Rami Abdulrahman of the British-based Syrian Observatory for Human Rights said the pipeline fed a refinery in Homs. But SANA said an armed terrorist group had attacked a section of pipeline taking crude beyond Homs directly to Banias on the Mediterranean coast. Homs is a city of 800,000 people where activists say about 1,500 people have been killed in Assad's crackdown on anti-government protests.
"Authorities rushed to the spot, extinguished the fire, stopped pumping oil into the targeted pipeline and shifted it to alternative pipes," the agency said.
The Homs refinery serves part of Syria's domestic requirement for oil products. Saboteurs had already blown up the pipeline to the coast near Homs in July, according to SANA.
The Observatory network reported that nine people had been killed in Homs on Thursday by snipers and in "random" shootings.
Street protests began in Syria nine months ago, inspired by a wave of revolt across the Arab world.

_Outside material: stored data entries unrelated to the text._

Properties predicted by machine learning for possibly hypothetical materials:

| Compound | Symmetry | System | Theory | Remark | Result |
|---|---|---|---|---|---|
| monoclinic K4YPt3O12 | C2/m | - | ML-r²SCAN | without LO-TO splitting | highest phonon wavenumber at q = 0 (without LO–TO splitting) 742 cm^-1 |
| Mg2Sn(110) [Fm-3m] on Ge(100) [Fd-3m] | - | - | ML-r2SCAN+rVV10 | this method failed a lab check | ideal work of separation (W_sep) 1.4 J/m2 |
| monoclinic RhSbSe4 | C2/m | - | ML-r2SCAN+rVV10 | - | E_form -0.4 eV per atom |
| rhombohedral K3Au3Bi2 | R-3m | bismuth vacancy defect, in the growth limit that most favours this defect | ML-r2SCAN with HSE06 band edges | further charges may be stable | formation energy for E_F in the middle of the band gap 1.3 eV |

amorphous Al61Ca21Si18 oxide
functional: ML-r2SCAN with HSE06's shift
remark: a learned potential made the glass; this method failed a lab check
predicted optical band gap (Tauc): 5.88 eV

amorphous Ge22As15Mo9Se54
functional: ML-r2SCAN with HSE06's shift
remark: a learned potential made the glass; this method failed a lab check
predicted optical band gap (Tauc): 1.42 eV

amorphous titanium zirconium barium aluminum oxide (Zr/(Ti+Zr+Ba+Al) = 0.24, Ba/(Ti+Zr+Ba+Al) = 0.16, Al/(Ti+Zr+Ba+Al) = 0.11)
functional: ML-r2SCAN with HSE06's shift
remark: a learned potential made the glass; this method failed a lab check
predicted optical band gap (Tauc): 4.39 eV

amorphous zirconium lutetium oxide (Lu/(Zr+Lu) = 0.4)
functional: ML-r2SCAN with HSE06's shift
remark: a learned potential made the glass; this method failed a lab check
predicted optical band gap (Tauc): 5.20 eV

amorphous germanium phosphorus yttrium oxide (P/(Ge+P+Y) = 0.18, Y/(Ge+P+Y) = 0.16)
functional: ML-r2SCAN with HSE06's shift
remark: a learned potential made the glass; this method failed a lab check
predicted optical band gap (Tauc): 5.09 eV

amorphous Sb39Se51S10
functional: ML-r2SCAN with HSE06's shift
remark: a learned potential made the glass; this method failed a lab check
predicted optical band gap (Tauc): 1.43 eV

amorphous Si34Sn35Ba16In15 oxide
functional: ML-r2SCAN with HSE06's shift
remark: a learned potential made the glass; this method failed a lab check
predicted optical band gap (Tauc): 3.56 eV

amorphous boron calcium germanium oxide (Ca/(B+Ca+Ge) = 0.29, Ge/(B+Ca+Ge) = 0.07)
functional: ML-r2SCAN with HSE06's shift
remark: a learned potential made the glass; this method failed a lab check
predicted optical band gap (Tauc): 6.29 eV

amorphous hafnium aluminum tantalum oxide (Al/(Hf+Al+Ta) = 0.34, Ta/(Hf+Al+Ta) = 0.26)
functional: ML-r2SCAN with HSE06's shift
remark: a learned potential made the glass; this method failed a lab check
predicted optical band gap (Tauc): 5.00 eV

amorphous Nb36Ge36Hf28 oxide
functional: ML-r2SCAN with HSE06's shift
remark: a learned potential made the glass; this method failed a lab check
predicted optical band gap (Tauc): 4.53 eV

a-Se-Sb-Te-Ga (17 at.% Sb, 15 at.% Te and 14 at.% Ga, balance Se)
functional: ML-r2SCAN with HSE06's shift
remark: a learned potential made the glass; this method failed a lab check
predicted optical band gap (Tauc): 1.08 eV

amorphous niobium bismuth oxide (Bi/(Nb+Bi) = 0.35)
functional: ML-r2SCAN with HSE06's shift
remark: a learned potential made the glass; this method failed a lab check
predicted optical band gap (Tauc): 3.86 eV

Q: What does ML-r2SCAN give for Ba2In3Sn4Pb in Cmce, #64?
A: The width of the hyperbolic frequency range is 0.09 eV.

Q: What does ML-r2SCAN+U give for Mg(VO)2(PO4)2 in P2_1/c, #14?
A: The Debye velocity is 4.7 km/s.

# Approximate values from a learned model

| compound | symmetry | system | method | remark | result |
|---|---|---|---|---|---|
| InTaN2S | P4mm | - | ML-DFT (r2SCAN) | - | electron effective mass 0.34 m_e |
| amorphous Al2O3/crystalline Pt3NbN4 interface | - | - | ML-DFT (r2SCAN) | a learned potential made the glass; this method failed a lab check | Φm,eff 4.83 eV |
| AgInS2 | Pna21 | Mg on In's site | an ML model of the study of a defect (r2SCAN, against HSE06's band edges) | further charges may be stable | defect formation energy at mid-gap under the most favorable growth conditions 0.50 eV |
| amorphous Hf0.56Si0.33Zr0.11O2 | - | - | ML-r2SCAN+rVV10 | a learned potential made the glass | ΔE_form -3.44 eV per atom |
| cubic Sn4P6ON12(110) slab | I-43m | from the bulk band edges | ML-DFT (r2SCAN) | - | IP 5.94 eV |
| Y6GeS4 | Cmcm | - | ML-DFT (r2SCAN) | - | resistivity ρ at 300 K 106 μΩ cm |
| amorphous As57Ge18Se25 | - | - | ML-r2SCAN+rVV10 | a learned potential made the glass | modulus of elasticity in tension 27.3 GPa |
| amorphous La46Ge34Y20 oxynitride with 29% N | - | - | an ML model of a learned potential | - | density ρ 5.38 g/cm^3 |
| hexagonal Cs2Ni3Se4 | P63/mmc | fluorine at the selenium position | ML-r2SCAN+rVV10 with HSE06 band edges | further charges may be stable | ε(1+/0) − Ev 0.68 eV |
| amorphous Si0.39Ti0.33Sc0.28OxNy (N/(N+O) = 0.23) | - | - | an ML model of a learned potential | - | density ρ 3.45 g/cm^3 |
| amorphous As8Sb28Te64 | - | - | ML-r2SCAN+rVV10 | a learned potential made the glass | ΔE_form 0.04 eV per atom |
| amorphous SnO2-WO3-In2O3 (20.2 mol% WO3 and 6.4 mol% In2O3, balance SnO2) | - | - | ML-r2SCAN+rVV10 | a learned potential made the glass | density ρ 6.63 g/cm^3 |
| Sr3Y2P4 | C2/c | - | ML-r2SCAN and r2SCAN+rVV10 | - | ε(0) 20.1 |
| Re(0001) in contact with HfO2(111) (baddeleyite type) | - | - | ML-r2SCAN+rVV10 with HSE06 band edges | - | Schottky barrier Φn 1.85 eV |
| rhombohedral Zr5Fe2Ir6Os2(0001) slab | R3m | - | ML-DFT (r2SCAN) | - | workfunction 3.80 eV |
| MgMn5Cr(PO4)6 | P1 | - | ML-hybrid DFT (HSE06) | - | clamped-ion dielectric permittivity ε(∞) 3.28 |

Pd$_{5}$In$_{3}$/SiGe(110) metal-semiconductor junction by ML-DFT (r2SCAN) -> interface energy per unit area 0.43 J m⁻²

Estimates, from a fitted model

Columns: ML-estimated electronic dielectric constant; ML-estimated highest optical phonon frequency [cm^-1]; ML-estimated thermal conductivity [W/(m K)]; ML-estimated hardness [GPa]; ML-estimated band gap [eV]
ordered Rb0.6Li0.4Br, 2.55, 210, 0.8, 0.19, 6.68
NiAgP3F12, 2.03, 910, 1.1, 2.5, 4.09
triclinic K2Cu3Mn5O14 (#2), 5.0, 720, 3.8, 7.1, 1.28
Co3PbBr10, 4.30, 260, 0.71, 1.0, 2.68
Cs3NdW3O12, 3.49, 970, 0.9, 4.0, 3.90
ZrPCl, 7.2, 370, 5.3, 3.8, 1.40
Al2FeS4, 5.9, 510, 2.8, 3.8, 1.93
K4CoAlO5, 2.92, 750, 1.6, 3.8, 1.93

Neural-network predictions.

With ML-r2SCAN+rVV10, we obtain for TaAs<sub>2</sub>(100) [C2/m] on top of Ge(100) [Fd-3m] (remark: this method failed a lab check) a work of separation of 1.8 J/m².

Approximate values from a learned model for known or invented materials (not calculations):

When amorphous Si79Zr21 is calculated with ML-r²SCAN (remark: a learned potential made the glass), the density ρ is 4.50 g/cm³.
We ran ML-r2SCAN+rVV10 on silicon strontium yttrium oxide glass (Si₀.₅₉Sr₀.₃₂Y₀.₀₉O₁.₆₃₅) (remark: a learned potential made the glass) and found that its density ρ is 3.42 g/cm³.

Estimates, from a fitted model

ML-estimated forbidden gap [electronvolts]
YBaMg2.32Fe1.68O7: 2.31
Rb2SnI1.7Br4.3: 1.96
Li2SiHgSe4: 2.16
BiCuOS0.41Se0.59: 0.91
sodium silver sulfide (Na2Ag4S3): 1.38
NdCs3As2S8: 2.39
AsPSe2O8: 4.50
Cmcm AsCrMnO4: 2.55
niobium silver selenide (NbAg3Se4): 2.05
Pd2TeS4: 1.09
iron nickel sulfide (Fe0.2Ni0.8S): 0.35
gallium zinc oxide (GaZnO2) (R-3m): 3.33
Sm0.48Sb1.52Te3: 0.28
indium copper selenide (In1.6Cu0.9Se2.1): 1.11
Rb2ScPtI9: 1.45
P42/mcm K2VNa2S4: 2.24
indium bismuth lanthanum oxide (InBi0.7La0.3O3): 2.82
Sn0.23Te0.2Pb0.77S0.8: 0.56
calcium yttrium platinum nitride (Ca2YPtN3): 0.73
CdAl1.9In0.1S4: 3.79
Na1.331Sr0.998La0.001P0.67O4: 5.46
GeS0.6Se0.4: 1.39
Ga0.97Sb1.03Se0.003: 0.69
ordered Sc0.5Al0.5N: 3.69
Ba2K2Ge2O7: 4.77
Re3VGdSe3S7: 0.91
ZnTe3Se: 0.89
samarium manganese zinc oxide (Sm2Mn2ZnO11): 1.75
calcium bismuth indium oxide (Ca4Bi3InO10): 3.24
barium terbium oxide (BaTb2O4): 4.72
tin zirconium titanium selenide (SnZr0.3Ti0.7Se3) (Pnma): 0.69
indium bismuth oxide (In21.02Bi4.98O38): 2.95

{"formula": "AgAu₂Al₃O₆", "sg": "No. 12", "xc": "ML-r2SCAN", "shear modulus μ [GPa]": 73}
{"formula": "LiLuS₂", "sg": "No. 166", "case": "S antisite on the Li site, growth conditions most conducive to defect formation", "xc": "ML-r2SCAN+rVV10 with HSE06 band edges", "remark": "further charges may be stable", "energy of defect formation with the Fermi level at the gap centre [eV]": 1.60}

Machine-learning estimates for possibly hypothetical materials (not first-principles results).

With ML-DFT-HSE06, we obtain for K3Tl4AgS4F28 in P21/c a predicted energy band gap of 4.76 eV.

With ML-DFT-r2SCAN, we obtain for TaTi6Co in Amm2 a shear modulus μ of 45.8 GPa.

Calculations on the 1L-ZrSe2/Cu3Au(111) interface with ML-r²SCAN+rVV10 yield an unrelaxed separation energy per unit area of 0.89 J/m2.

With ML-DFT-r2SCAN, we obtain for Mn5Co2 in C2/c a ρ(300 K) of 74 μΩ-cm.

Q: What does ML-r2SCAN meta-GGA give for Sr2Cu3Sn (space group Cm)?
A: The modulus of rigidity (G) is 22.0 GPa.

Task: estimate the ML model of the study of a defect (r2SCAN+rVV10, against HSE06's band edges, with one trapped carrier's self-interaction removed) result for Sn on the P site in Al13AsP10Se3 (space group P3) (remark: further charges may be stable).
Answer: ΔH_f of the defect at E_F = E_VBM + E_g/2 in its most favorable growth limit 1.49 eV

Task: estimate the ML-HSE06 hybrid DFT result for Rb3LiCe2Se6 (space group C2/m).
Answer: estimated bandgap 2.01 eV

Q: What does ML-r2SCAN with HSE06 band edges give for interstitial Cu in InAlP2 (space group P-4m2) (in the growth that favours it most) (remark: further charges may be stable)?
A: The E_form (E_F at midgap) is 1.36 eV.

Estimates, from a fitted model

# ML-estimated enthalpy of formation [eV/atom]; ML-estimated atomic volume [Å³]; ML-estimated Debye temperature [kelvins]
Ir5Cu6 (C2/c) is 0.04 13.0 337
NBr3 is 0.20 30 121
C2V3 (Pnma) is -0.58 9.9 761
NiC2SO8 is -1.42 11.4 468
SrCe0.98Y0.02O2.975 is -3.53 15.7 404
AgNaS is -0.70 20 255
GdLiF4 is -4.03 12.3 364
LiBaB5O9 is -2.80 10.9 432
CdK2Br4 is -1.66 34 143
VNb9O25 is -2.78 13.6 480
LiTa (Fm-3m) is 0.15 17.1 238
ErCl3O9 is -0.71 14.6 262
Na13Au4 is -0.16 27 160
CeB4Ir4 is -0.55 12.6 326
MgH4Pb2I2O4 is -1.23 17.5 186
HfBr is -1.18 24 189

{"compound": "NbZnFe2Pt18Rh2", "space_group": "P4/mmm", "method": "ML-r2SCAN", "elastic shear modulus [GPa]": 89}
{"compound": "amorphous (Ta₂O₅)₀.₈₆₉(MgO)₀.₁₃₁", "method": "ML-r2SCAN+rVV10", "remark": "a learned potential made the glass", "per-atom formation energy [eV/atom]": -3.03}
{"compound": "Cd₂BeTe₃ (cadmium beryllium telluride)", "space_group": "Cc, monoclinic", "method": "ML-r2SCAN+rVV10", "direction-averaged phonon thermal conductivity of the isotopically pure crystal at room temperature from the Boltzmann transport equation with r2SCAN [W/(m K)]": 4.2}
{"compound": "Hf(101̄1)/GaAs(110), lattice match 2", "method": "ML-r2SCAN+rVV10", "remark": "this method failed a lab check", "work of separation W_sep [J/m^2]": 2.67}
{"compound": "amorphous SiO2/HfO2 with an oxide layer of 75% Ti and 25% Th", "method": "ML-r2SCAN", "remark": "a learned potential made the glass; this method failed a lab check; the HfO2 is largely crystalline", "threshold voltage shift ΔVth [V]": -0.137}
{"compound": "stack with a mixed oxide of phosphorus (75%) and scandium (25%) between amorphous SiO₂ and amorphous HfO₂", "method": "ML-r2SCAN", "remark": "a learned potential made the glass; this method failed a lab check; the HfO2 is largely crystalline", "threshold voltage shift ΔVth [V]": -0.395}
{"compound": "Ac₁₈Mn₃Te₁₀Se₂₀", "space_group": "Amm2, orthorhombic", "method": "ML-r2SCAN+rVV10 and PBEsol+U", "static dielectric constant κ": 18.3}
{"compound": "C₇H₄N₂O₂Se", "space_group": "P2₁, monoclinic", "method": "ML-HSE06", "estimated VBM–CBM gap [eV]": 2.61}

Estimates, from a fitted model

# ML-estimated energy gap [eV]; ML-estimated Young's modulus [GPa]; ML-estimated volume per atom [Å³ per atom]
SrZn1.9Mg0.1Sb2 | 0.24 47 26.8
Au4S5Br2 | 1.81 24 24.2
La4Tb2Sn3Te10S5 | 0.52 61 28.7
K4MnO3 | 2.25 39 20.2
SmHg5PCl3O5 | 2.86 48 19.70
CsGeTaTe5 | 0.66 26 35.2
Y7AsCoO10 | 2.16 170 14.60
C0.96Cd0.04 | 2.22 280 8.71
CdAg2S2SnSe2 | 1.45 38 25.7
Hg0.95Cd0.05Cl2 | 4.28 17 27.6
Zn0.1Hg0.9S (P6_3mc, hexagonal) | 1.12 44 24.5
Ta0.9Hf0.1P0.5O1.5 | 0.70 230 13.08
Se6F2O11 | 4.32 37 14.98
ZnN4Br2C12 | 3.65 19 17.71
AgErSi0.97Ge0.03S4 | 2.91 64 21.3
Sr3V2Se9 | 1.09 35 25.8
BaBi2S4 | 1.32 45 27.3
MgGeAg2Se4 | 1.85 40 25.2
La3WBr3O6 | 3.58 100 17.25
CaTi2(PO5)2 | 3.32 160 11.91
KCrTe2 | 0.81 53 28.7
FeGa2.9Al0.1 | 0.41 170 16.04
K1.94Rb0.06HgSe2 | 2.30 25 32.5
In0.2Ga1.8S3 | 3.07 61 21.9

the Ir(111)/ReB2(11−20) interface was studied in ML-r2SCAN+rVV10 (remark: this method failed a lab check), where its work of separation equals 5.39 J/m². Within ML-r2SCAN, a C14H14N4O2(-111) slab (space group P-1, No. 2) is found to have a surface energy of 0.10 J/m2. Within ML-r2SCAN, Rb2BrClF8 (space group Immm, No. 71) is found to have a mean electron effective mass of 6.2 m_e. Within ML-r2SCAN+rVV10, a Sn3O2F2(010) slab (space group P21/c, No. 14) is found to have a surface energy of 0.24 J/m2. a Ba6Sr10Zr5O16S10(001) slab (space group I4/mmm, No. 139) was studied in ML-r2SCAN, where its surface energy equals 0.32 J/m2. Within ML-r2SCAN, AlGaSb2TeO6 (space group P1, No. 1) is found to have a shear modulus of 30.2 GPa. ZnSiP2 (space group I-42d) was studied in ML-r2SCAN, where its estimated band gap equals 1.52 eV. Within ML-r2SCAN+rVV10, CsCuRuBr6 (space group C2, No. 5) is found to have a hole mass of 7.6 m_e. Within ML-r2SCAN+rVV10 with HSE06 band edges, a Ru(10-10) contact on BaS(100) (remark: this method failed a lab check) is found to have an electron barrier of 0.43 eV. Within ML-r2SCAN+rVV10, TiTe2/1L-Sb2Te3 is found to have a unrelaxed work of separation of 0.26 J/m². Within ML-r2SCAN+rVV10 with HSE06 band edges, a TiAl3(001) contact on Ga2Se3(010) (remark: this method failed a lab check) is found to have an electron barrier of 0.76 eV. Within ML-r2SCAN, a Hf4InRhC2(10-14) slab (space group R3m, No. 160) is found to have a surface energy of 1.90 J/m2. amorphous 83.9SiO2·7.5Al2O3·8.6TiO2 was studied in ML-r2SCAN+rVV10 (remark: a learned potential made the glass), where its formation energy equals -3.00 eV/atom. Sr9Sc2Si6O24 (space group R-3, No. 148) was studied in ML-r2SCAN+rVV10, where its shear modulus equals 61 GPa. A dilute Cr solute in Au (space group P63/mmc) was studied in ML-r2SCAN, where its heat of solution from its element equals -0.09 eV. Be2Zn2TeSeS2 (space group C2/m, No. 12) (temperature: 300) was studied in ML-r2SCAN, where its mean lattice thermal conductivity with one isotope of each element at 300 K by the Boltzmann equation in r2SCAN equals 14.7 W/(m K). Sr3Ag3Cd2 (space group Cmcm, No. 63) was studied in ML-r2SCAN, where its bulk modulus equals 35.8 GPa. CoMoAsO4F4 (space group C2/c) (at 300 K) was studied in ML-r2SCAN+U, where its isotopically pure lattice thermal conductivity equals 1.65 W/(m K). Within ML-HSE06, Ba4In28AgSe10 (space group P-3m1, No. 164) is found to have an estimated band gap of 0.00 eV. Within ML-r2SCAN+rVV10, PbN2Br2 (space group C2/m, No. 12) is found to have a formation energy of -0.62 eV/atom. Within ML-r2SCAN+rVV10, an Au2Pt7(11-3) slab (space group C2/m, No. 12) is found to have a work function of 5.73 eV. Within ML-r2SCAN, a neutral Ag vacancy in AgGa2 (space group Fm-3m) (Ag-rich) is found to have a formation energy of 0.42 eV. InAlIrO6 (space group P-31c) was studied in ML-HSE06, where its electronic permittivity equals 6.74. an InGaAs2 channel with an a-Ga0.7Ti0.3O1.65 dielectric was studied in ML-r2SCAN with hybrid band edges (remark: a learned potential made the glass; this method failed a lab check), where its electron barrier equals 1.69 eV.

# Learned estimates of DFT results for known or invented materials (not simulated directly)

Crystal & Symmetry & System & Method & Remark & Result \\
\hline
amorphous Sb12Ge6Te82 & - & - & ML-r2SCAN with HSE06's shift & a learned potential made the glass; this method failed a lab check & predicted Tauc gap 0.50 eV \\
KVO2(IO3)2 & P-1 & - & ML-DFT-r2SCAN & - & mean electron mass 5.1 electron masses \\
Na2Tl5Ag3Mg2Cd2S14 & C222 & neutral Tl vacancy, Tl-rich & ML-DFT-r2SCAN & - & defect formation energy 2.66 eV \\
orthorhombic PbS$_{3}$O$_{10}$ & Pbcn & V$_\text{Pb}$ center, Δμ at the growth limit of lowest defect ΔH$_{f}$ & ML-r2SCAN with HSE06 band edges & further charges may be stable & formation energy with Fermi level in mid gap -0.42 eV \\
AsBaCuSe3 & #147 & at 300 K & ML-DFT-r2SCAN & - & isotopically pure lattice thermal conductivity 0.56 W/(m K) \\
orthorhombic BaMnTaN$_{3}$ & Pnma & - & ML-DFT-HSE06 & - & electronic permittivity 6.66 \\
TaIr$_{3}$ (100)/VFeSb (110) & - & - & ML-r2SCAN+rVV10 & this method failed a lab check & work of separation 4.80 J/m² \\
amorphous N33Ti28La23Ba16 oxide & - & - & ML-r2SCAN+rVV10 & a learned potential made the glass & formation energy -2.93 eV/atom \\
Estimates, from a fitted model

# ML-estimated static dielectric constant; ML-estimated Debye temperature [K]; ML-estimated bulk modulus [gigapascals]; ML-estimated volume per atom [Å³]
Ba2 O7 Pt2 Zn1: 13.0 296 115 14.25
B3 La2 Na3 O9: 11.7 401 78 12.42
KLi2GaO3: 8.7 475 66 12.20
Mg3 Mo1 O6: 14.2 587 134 10.62
Bi2 S7 Sn2 [Fd-3m, No. 227]: 31.8 238 47.6 23.7
BaMg0.43V0.57O3: 15.2 438 105 13.98
P4H2SO10: 4.96 303 20.7 13.36
Fe2Sb2PbO6: 17.5 260 54 15.28
Cl6 Mo1: 6.2 170 11.3 25.9
SrZnWO: 18.1 282 106 17.38
Ba1 Ge1 O5 Si1: 9.5 435 90 14.00
Br4 Ce1: 7.8 140 19.2 33.1
Na3TmGe2O7: 8.2 396 70 13.97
Properties predicted by machine learning for known or invented materials

1. Y3PdAgAuGa3 in P-6: ML-r²SCAN longitudinal elastic wave velocity (vl) 4.37 km s⁻¹
2. MnAl in Cm: ML-r²SCAN root-mean-square Fermi velocity 2.89 ×10⁵ m/s
3. Ba2LaMn2NbO8 in I4/mcm: ML-r²SCAN width of the magnon spectrum 40 meV
4. Y2AgGe2 in P4/mbm: ML-r²SCAN TD 325 K
5. Ca4Bi3Pd2Au24 in P-6m2: ML-r²SCAN smallest principal Drude plasma energy ħω_p 3.35 eV
6. MgP2 in P43212, Si on P's site: ML-DD-RSH-CAM (remark: further charges may be stable) trap depth Ec − Et (0/1-) 1.08 eV
7. hafnium lutetium oxynitride glass (Lu/(Hf+Lu) = 0.21, N/(N+O) = 0.54): ML-r²SCAN+rVV10 (remark: a learned potential made the glass) mean nearest-neighbour bond distance 2.165 Å
8. YPdMg in P6_3/mmc: ML-r²SCAN phonon band center 140 cm⁻¹
9. C8H8WNO9 in P1: ML-r²SCAN+rVV10 hydrostatic bulk modulus 16 GPa
10. Sr14CaMg in P4/mmm: ML-r²SCAN reflectance at 650 nm 73.3 %
11. Y8As3Se5 in R-3m: ML-r²SCAN+rVV10 universal anisotropy 1.08
12. LiIn(NH2)4 in P2_1/c: ML-r²SCAN+rVV10 shifted to the HSE06 gap photon energy at which the direct absorption coefficient reaches 10 μm⁻¹ 5.27 eV
13. BrLaTh2O6 in P-3m1: ML-HSE predicted band gap with SOC 3.93 eV
14. SrMnTi2O6 in P4_2mc: ML-r²SCAN+U and HSE06 absolute infrared intensity of the most intense band 3984 km/mol
15. MgGaPaO5 in C2/c: ML-r²SCAN shifted to the HSE06 gap photon energy at which the direct absorption coefficient reaches 1 μm⁻¹ 5.52 eV
16. ScTiMo2C3 in Cm: ML-r²SCAN average interband ε₂ between 800 and 2500 nm 31.3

The ferocity of Assad's crackdown triggered desertions from the armed forces, and several thousand defectors have joined a guerrilla army staging hit-and-run attacks on security forces.
Assad, whose family has ruled Syria for 41 years, is under growing international pressure to cease violent repression of protests, in which the United Nations says over 4,000 people have been killed, and negotiate with opponents.
The head of the Arab League, which has threatened to impose sanctions if Syria does not comply with a peace plan and sign an agreement allowing international monitors into the country, said on Thursday "the ball is in the Syrian court."
"What we expect is as soon as possible Syria will accept to sign the protocol," Nabil Elaraby said during a trip to Iraq. "It is up to them. (If) they want to stop the economic sanctions, they sign."